One part of the entries below is wanted: the lines from the one containing "N -3.172 7.856 2.778" through the one containing "N -0.529 12.632 -7.292". Write those out exactly and nothing else.
[Opening Dataset excerpts section]
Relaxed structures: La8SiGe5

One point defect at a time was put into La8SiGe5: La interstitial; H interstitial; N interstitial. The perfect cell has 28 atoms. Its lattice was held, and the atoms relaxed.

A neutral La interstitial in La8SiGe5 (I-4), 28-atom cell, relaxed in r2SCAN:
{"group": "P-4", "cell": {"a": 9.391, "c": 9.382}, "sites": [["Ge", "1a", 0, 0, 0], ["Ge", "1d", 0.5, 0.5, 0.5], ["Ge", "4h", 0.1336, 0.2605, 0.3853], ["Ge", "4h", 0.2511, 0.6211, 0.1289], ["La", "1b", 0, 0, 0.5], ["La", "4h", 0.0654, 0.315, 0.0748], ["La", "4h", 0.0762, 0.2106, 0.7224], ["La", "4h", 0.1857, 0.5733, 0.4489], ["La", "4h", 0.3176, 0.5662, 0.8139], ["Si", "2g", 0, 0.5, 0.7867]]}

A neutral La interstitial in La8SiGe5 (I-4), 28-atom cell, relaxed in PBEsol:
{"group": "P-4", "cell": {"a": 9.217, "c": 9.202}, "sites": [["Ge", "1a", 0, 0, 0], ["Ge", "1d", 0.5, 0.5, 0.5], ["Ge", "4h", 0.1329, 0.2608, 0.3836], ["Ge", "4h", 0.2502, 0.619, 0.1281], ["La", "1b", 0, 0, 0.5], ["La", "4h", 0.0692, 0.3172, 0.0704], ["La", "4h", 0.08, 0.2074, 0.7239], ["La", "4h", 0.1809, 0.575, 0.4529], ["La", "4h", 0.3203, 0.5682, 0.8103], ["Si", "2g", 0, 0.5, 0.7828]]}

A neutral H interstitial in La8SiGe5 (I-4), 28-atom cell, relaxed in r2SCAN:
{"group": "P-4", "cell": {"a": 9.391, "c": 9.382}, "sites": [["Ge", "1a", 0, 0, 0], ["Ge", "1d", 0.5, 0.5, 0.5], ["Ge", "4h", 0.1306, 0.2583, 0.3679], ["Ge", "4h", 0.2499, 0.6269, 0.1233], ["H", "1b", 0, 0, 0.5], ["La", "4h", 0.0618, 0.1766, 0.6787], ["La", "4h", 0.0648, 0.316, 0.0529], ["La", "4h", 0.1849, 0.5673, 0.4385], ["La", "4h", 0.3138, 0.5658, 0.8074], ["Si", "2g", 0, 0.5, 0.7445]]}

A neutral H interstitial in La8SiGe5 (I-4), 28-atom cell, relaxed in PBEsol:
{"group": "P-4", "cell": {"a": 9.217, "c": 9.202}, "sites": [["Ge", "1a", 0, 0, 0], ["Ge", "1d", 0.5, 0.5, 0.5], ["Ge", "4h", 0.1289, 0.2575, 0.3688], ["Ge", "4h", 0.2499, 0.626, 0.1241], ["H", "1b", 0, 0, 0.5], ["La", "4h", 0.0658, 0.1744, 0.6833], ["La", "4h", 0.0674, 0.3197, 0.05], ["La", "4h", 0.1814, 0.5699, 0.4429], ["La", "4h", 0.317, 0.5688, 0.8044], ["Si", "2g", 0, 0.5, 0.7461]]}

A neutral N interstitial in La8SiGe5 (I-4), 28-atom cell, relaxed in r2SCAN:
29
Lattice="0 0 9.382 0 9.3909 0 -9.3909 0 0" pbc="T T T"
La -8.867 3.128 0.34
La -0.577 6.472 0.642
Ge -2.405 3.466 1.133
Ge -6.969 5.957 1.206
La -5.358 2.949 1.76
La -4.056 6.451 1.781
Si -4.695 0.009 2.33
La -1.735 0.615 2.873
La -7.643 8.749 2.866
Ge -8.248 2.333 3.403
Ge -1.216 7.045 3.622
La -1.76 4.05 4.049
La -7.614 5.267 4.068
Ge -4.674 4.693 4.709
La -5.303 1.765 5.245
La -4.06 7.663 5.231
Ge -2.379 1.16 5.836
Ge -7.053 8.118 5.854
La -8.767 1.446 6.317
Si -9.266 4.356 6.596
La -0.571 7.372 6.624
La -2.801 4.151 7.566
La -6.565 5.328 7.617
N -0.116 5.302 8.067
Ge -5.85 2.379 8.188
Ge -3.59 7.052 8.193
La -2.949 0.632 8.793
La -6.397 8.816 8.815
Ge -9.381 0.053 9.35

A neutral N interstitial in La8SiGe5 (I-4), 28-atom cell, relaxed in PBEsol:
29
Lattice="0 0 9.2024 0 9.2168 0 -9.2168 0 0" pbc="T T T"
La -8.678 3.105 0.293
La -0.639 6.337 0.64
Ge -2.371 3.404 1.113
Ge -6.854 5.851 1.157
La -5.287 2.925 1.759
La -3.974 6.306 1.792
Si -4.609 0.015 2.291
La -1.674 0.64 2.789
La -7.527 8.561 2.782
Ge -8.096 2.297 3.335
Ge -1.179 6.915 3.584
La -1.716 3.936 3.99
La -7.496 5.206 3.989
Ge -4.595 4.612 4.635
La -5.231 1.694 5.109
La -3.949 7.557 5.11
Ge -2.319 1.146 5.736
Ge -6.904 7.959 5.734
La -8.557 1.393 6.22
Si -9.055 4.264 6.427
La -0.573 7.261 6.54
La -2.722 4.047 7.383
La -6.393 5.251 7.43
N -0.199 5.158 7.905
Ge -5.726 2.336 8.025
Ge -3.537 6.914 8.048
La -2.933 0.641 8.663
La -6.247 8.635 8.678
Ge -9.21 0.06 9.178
[Closing Dataset excerpts section]
[Opening Dataset excerpts section]
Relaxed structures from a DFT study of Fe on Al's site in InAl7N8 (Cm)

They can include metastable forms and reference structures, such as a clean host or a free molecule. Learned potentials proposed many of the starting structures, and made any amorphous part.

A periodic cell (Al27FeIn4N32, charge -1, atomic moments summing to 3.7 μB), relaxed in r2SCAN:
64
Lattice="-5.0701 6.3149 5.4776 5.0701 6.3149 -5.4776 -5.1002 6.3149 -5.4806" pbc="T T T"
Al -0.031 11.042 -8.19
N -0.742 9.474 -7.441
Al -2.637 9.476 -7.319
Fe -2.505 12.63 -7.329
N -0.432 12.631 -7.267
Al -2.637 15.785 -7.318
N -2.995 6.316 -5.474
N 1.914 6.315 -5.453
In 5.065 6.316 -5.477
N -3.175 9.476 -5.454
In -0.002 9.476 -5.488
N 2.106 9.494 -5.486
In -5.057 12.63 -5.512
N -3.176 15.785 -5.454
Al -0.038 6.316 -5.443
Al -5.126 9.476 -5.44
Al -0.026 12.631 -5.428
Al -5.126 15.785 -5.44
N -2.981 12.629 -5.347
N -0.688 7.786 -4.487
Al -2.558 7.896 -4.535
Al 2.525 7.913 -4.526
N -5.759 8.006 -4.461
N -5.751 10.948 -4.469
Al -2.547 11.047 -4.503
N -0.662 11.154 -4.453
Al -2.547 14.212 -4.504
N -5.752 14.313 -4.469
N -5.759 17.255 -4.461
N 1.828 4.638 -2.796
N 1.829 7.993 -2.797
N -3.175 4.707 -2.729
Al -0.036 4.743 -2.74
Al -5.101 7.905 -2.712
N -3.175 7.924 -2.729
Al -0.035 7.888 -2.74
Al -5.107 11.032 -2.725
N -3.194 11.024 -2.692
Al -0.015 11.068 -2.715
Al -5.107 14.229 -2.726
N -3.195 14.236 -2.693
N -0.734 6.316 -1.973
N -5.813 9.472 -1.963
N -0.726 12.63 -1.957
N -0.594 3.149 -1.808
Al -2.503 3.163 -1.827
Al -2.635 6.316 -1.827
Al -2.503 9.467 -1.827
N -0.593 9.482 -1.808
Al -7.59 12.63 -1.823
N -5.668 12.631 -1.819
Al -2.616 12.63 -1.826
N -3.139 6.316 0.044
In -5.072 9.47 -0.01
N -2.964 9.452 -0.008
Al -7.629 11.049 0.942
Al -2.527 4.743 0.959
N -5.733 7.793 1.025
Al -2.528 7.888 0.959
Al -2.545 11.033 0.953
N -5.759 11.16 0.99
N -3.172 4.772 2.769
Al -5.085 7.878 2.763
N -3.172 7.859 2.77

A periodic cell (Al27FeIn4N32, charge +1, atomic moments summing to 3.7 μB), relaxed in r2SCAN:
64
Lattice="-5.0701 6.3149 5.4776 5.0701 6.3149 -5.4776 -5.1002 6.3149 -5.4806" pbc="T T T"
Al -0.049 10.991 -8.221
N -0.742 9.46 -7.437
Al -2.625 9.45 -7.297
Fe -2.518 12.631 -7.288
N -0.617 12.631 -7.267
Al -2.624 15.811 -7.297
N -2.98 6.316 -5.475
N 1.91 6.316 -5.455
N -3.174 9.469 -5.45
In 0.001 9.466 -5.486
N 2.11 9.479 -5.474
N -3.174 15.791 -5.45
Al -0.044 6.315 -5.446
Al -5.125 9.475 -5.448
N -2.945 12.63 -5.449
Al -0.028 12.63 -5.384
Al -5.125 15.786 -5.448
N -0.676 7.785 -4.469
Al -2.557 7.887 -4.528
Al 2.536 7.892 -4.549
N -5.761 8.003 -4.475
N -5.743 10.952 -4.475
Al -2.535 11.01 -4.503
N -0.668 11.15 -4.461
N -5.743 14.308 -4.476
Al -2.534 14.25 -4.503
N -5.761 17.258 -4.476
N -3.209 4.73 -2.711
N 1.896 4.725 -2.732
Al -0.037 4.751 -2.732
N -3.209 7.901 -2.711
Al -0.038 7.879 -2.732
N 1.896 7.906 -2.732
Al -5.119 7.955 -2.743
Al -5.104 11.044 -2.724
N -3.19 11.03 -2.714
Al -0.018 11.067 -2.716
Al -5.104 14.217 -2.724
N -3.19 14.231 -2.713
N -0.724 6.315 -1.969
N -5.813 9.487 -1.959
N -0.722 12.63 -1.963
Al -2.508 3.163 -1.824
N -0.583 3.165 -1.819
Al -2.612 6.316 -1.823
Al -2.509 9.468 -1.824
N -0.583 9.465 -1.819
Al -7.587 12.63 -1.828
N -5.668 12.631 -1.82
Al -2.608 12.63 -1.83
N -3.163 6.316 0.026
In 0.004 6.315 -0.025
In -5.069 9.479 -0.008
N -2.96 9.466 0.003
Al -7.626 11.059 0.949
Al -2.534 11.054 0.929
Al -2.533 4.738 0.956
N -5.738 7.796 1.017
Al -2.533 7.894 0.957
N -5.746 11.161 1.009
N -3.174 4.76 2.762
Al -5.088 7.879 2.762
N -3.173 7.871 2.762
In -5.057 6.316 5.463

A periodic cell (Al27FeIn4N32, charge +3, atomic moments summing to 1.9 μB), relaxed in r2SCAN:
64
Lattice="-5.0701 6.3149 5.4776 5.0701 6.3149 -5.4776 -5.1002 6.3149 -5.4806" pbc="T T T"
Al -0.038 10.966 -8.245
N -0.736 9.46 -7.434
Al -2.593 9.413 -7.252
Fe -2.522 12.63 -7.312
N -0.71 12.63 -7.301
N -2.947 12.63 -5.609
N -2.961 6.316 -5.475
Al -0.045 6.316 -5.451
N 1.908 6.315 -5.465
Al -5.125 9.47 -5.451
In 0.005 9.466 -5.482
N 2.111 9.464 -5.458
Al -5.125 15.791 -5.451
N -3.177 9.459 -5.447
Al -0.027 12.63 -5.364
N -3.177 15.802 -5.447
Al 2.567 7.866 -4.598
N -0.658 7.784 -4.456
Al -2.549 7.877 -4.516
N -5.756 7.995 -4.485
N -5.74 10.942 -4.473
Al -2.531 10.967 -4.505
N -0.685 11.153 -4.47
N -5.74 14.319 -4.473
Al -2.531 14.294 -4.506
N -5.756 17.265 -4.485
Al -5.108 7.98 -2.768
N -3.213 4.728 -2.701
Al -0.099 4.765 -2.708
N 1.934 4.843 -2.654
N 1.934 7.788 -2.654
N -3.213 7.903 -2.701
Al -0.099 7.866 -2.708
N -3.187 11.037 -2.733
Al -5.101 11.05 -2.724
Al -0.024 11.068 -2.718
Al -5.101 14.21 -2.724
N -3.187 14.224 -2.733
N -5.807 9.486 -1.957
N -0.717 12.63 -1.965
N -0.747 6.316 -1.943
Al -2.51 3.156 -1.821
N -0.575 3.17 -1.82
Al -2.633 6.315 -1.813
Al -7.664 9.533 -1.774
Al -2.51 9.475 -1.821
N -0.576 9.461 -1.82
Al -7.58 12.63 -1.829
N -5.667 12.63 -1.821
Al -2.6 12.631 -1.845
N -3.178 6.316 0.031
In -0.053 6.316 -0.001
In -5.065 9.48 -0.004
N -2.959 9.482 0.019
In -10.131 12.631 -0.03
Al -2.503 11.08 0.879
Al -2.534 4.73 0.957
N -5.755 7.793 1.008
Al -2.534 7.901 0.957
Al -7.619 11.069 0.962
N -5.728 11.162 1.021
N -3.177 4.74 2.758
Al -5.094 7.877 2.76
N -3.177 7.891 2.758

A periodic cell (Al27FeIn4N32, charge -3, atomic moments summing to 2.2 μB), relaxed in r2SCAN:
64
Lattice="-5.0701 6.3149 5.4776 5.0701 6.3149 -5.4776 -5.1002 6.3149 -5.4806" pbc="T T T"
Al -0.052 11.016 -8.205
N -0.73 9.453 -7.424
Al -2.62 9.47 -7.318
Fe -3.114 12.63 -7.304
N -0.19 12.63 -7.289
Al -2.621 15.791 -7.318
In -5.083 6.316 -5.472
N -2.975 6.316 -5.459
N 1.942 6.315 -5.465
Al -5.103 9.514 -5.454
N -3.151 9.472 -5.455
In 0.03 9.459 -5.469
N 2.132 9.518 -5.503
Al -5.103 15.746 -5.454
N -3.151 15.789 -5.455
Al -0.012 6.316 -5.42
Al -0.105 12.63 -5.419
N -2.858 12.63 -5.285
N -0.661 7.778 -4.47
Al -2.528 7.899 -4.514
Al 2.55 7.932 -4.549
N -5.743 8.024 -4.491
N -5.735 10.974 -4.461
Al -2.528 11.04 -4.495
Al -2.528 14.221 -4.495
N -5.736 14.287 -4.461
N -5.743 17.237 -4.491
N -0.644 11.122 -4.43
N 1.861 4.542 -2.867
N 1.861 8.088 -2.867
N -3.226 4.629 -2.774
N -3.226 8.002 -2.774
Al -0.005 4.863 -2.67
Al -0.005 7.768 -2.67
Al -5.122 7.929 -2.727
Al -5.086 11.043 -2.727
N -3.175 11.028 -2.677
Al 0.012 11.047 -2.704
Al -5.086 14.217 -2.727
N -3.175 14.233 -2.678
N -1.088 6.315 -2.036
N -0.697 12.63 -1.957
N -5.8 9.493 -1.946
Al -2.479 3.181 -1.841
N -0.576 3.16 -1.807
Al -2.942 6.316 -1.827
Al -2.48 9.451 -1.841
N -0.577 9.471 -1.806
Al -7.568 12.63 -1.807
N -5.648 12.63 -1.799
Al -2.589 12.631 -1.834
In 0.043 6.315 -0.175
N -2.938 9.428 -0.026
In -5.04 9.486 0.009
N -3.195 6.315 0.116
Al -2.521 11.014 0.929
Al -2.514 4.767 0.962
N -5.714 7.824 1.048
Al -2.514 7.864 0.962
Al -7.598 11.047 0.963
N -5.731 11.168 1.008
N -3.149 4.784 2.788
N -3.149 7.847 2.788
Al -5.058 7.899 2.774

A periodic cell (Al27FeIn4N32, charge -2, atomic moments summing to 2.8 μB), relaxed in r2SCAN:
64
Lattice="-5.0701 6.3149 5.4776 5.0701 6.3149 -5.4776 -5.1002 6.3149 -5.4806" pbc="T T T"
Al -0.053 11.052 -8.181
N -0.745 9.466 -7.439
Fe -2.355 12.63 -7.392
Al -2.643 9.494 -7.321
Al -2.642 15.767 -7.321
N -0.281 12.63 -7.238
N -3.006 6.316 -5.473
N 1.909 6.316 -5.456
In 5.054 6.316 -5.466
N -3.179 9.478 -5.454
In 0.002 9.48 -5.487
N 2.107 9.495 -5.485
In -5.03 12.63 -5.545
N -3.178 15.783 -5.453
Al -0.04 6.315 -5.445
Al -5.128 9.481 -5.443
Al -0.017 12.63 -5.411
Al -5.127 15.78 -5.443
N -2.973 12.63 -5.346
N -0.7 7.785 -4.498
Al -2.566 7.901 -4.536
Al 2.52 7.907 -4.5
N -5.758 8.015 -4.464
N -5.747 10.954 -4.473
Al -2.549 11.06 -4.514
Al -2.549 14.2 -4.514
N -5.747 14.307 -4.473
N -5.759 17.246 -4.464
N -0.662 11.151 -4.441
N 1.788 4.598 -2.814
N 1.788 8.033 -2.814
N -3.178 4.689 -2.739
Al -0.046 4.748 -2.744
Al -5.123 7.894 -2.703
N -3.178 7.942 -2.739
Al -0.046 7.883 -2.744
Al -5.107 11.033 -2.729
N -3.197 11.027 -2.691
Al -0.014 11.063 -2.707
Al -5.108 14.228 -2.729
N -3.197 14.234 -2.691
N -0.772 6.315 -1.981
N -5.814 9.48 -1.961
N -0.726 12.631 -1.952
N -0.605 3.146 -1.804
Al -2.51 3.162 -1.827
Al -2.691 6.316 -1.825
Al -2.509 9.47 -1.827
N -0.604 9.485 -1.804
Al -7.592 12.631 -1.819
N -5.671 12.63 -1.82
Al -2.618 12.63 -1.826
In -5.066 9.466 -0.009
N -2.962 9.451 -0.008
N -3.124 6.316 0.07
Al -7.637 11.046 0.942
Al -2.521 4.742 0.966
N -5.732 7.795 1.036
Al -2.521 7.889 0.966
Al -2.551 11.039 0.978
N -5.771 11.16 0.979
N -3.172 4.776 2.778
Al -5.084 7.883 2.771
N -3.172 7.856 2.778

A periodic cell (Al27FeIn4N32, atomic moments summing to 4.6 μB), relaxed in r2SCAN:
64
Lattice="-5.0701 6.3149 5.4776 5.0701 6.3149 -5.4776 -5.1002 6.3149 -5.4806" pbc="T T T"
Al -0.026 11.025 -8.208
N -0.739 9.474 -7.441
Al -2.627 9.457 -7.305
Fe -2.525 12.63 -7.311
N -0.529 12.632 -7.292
[Closing Dataset excerpts section]
Response below -
N -3.172 7.856 2.778

A periodic cell (Al27FeIn4N32, atomic moments summing to 4.6 μB), relaxed in r2SCAN:
64
Lattice="-5.0701 6.3149 5.4776 5.0701 6.3149 -5.4776 -5.1002 6.3149 -5.4806" pbc="T T T"
Al -0.026 11.025 -8.208
N -0.739 9.474 -7.441
Al -2.627 9.457 -7.305
Fe -2.525 12.63 -7.311
N -0.529 12.632 -7.292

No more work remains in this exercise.